What the exercise asks
Please find every line in the records below that contains the word "Answer", and copy it.

Records shown
Computed values

Q: What does MEAM (force field) give for PdNi3 (space group C2/m) (+2.4% uniaxial strain along [001])?
A: The volume is 12.1 Å³ per atom.

Q: What does PBE+U give for K3V3O8 (space group No. 164)?
A: The volume is 15.5 Å³ per atom.

Q: What does vdW-DF-C09 give for beta-gallium monosulfide ((0001) in-plane biaxial strain of +2%)?
A: The volume is 22.2 Å³ per atom.
As measured, unstrained GaS (P63/mmc) has a volume of 21.57 Å³/atom (diffraction).

Q: What does DFT (LDA) give for CuGaI4 (space group No. 10) (at 1.5 GPa)?
A: The volume is 27.1 Å³ per atom.
As measured, CuGaI4 (I-4) at ambient pressure has a volume of 35.91 Å³/atom (diffraction).

Q: What does DFT-PBEsol give for Ta2Nb4AsP5 (space group Imm2)?
A: The volume is 15.8 Å³ per atom.

Task: estimate the DFT-PBEsol result for Y2CdSe4 (space group No. 156) (P3m1 configuration, 75% heteroatomic pairs).
Answer: volume 32.4 Å³ per atom

Task: estimate the revPBE result for SrAg2Sn2 (space group No. 139).
Answer: volume 27.4 Å³ per atom
When it is measured, the volume is 25.58 Å³/atom (diffraction).

Task: estimate the MACE-MPA-0 (machine-learned potential) result for zeta phase FeZn13.
Answer: volume 14.5 Å³ per atom
Experiment gives it a volume of 14.66 Å³/atom (293 K, diffraction).

Task: estimate the DFT (LDA) result for NbSSe (space group No. 187).
Answer: volume 19.7 Å³ per atom

Task: estimate the PBE+D3(BJ) result for MoW3S2Se6 (space group No. 6).
Answer: volume 19.1 Å³ per atom

Q: What does DFT-PBEsol give for BaAl2ZrO6 (space group No. 123)?
A: The volume is 10.4 Å³ per atom.

Task: estimate the vdW-DF2 result for SnCdO2 (space group No. 99).
Answer: volume 20.0 Å³ per atom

Output for this task
Answer: volume 32.4 Å³ per atom
Answer: volume 27.4 Å³ per atom
Answer: volume 14.5 Å³ per atom
Answer: volume 19.7 Å³ per atom
Answer: volume 19.1 Å³ per atom
Answer: volume 20.0 Å³ per atom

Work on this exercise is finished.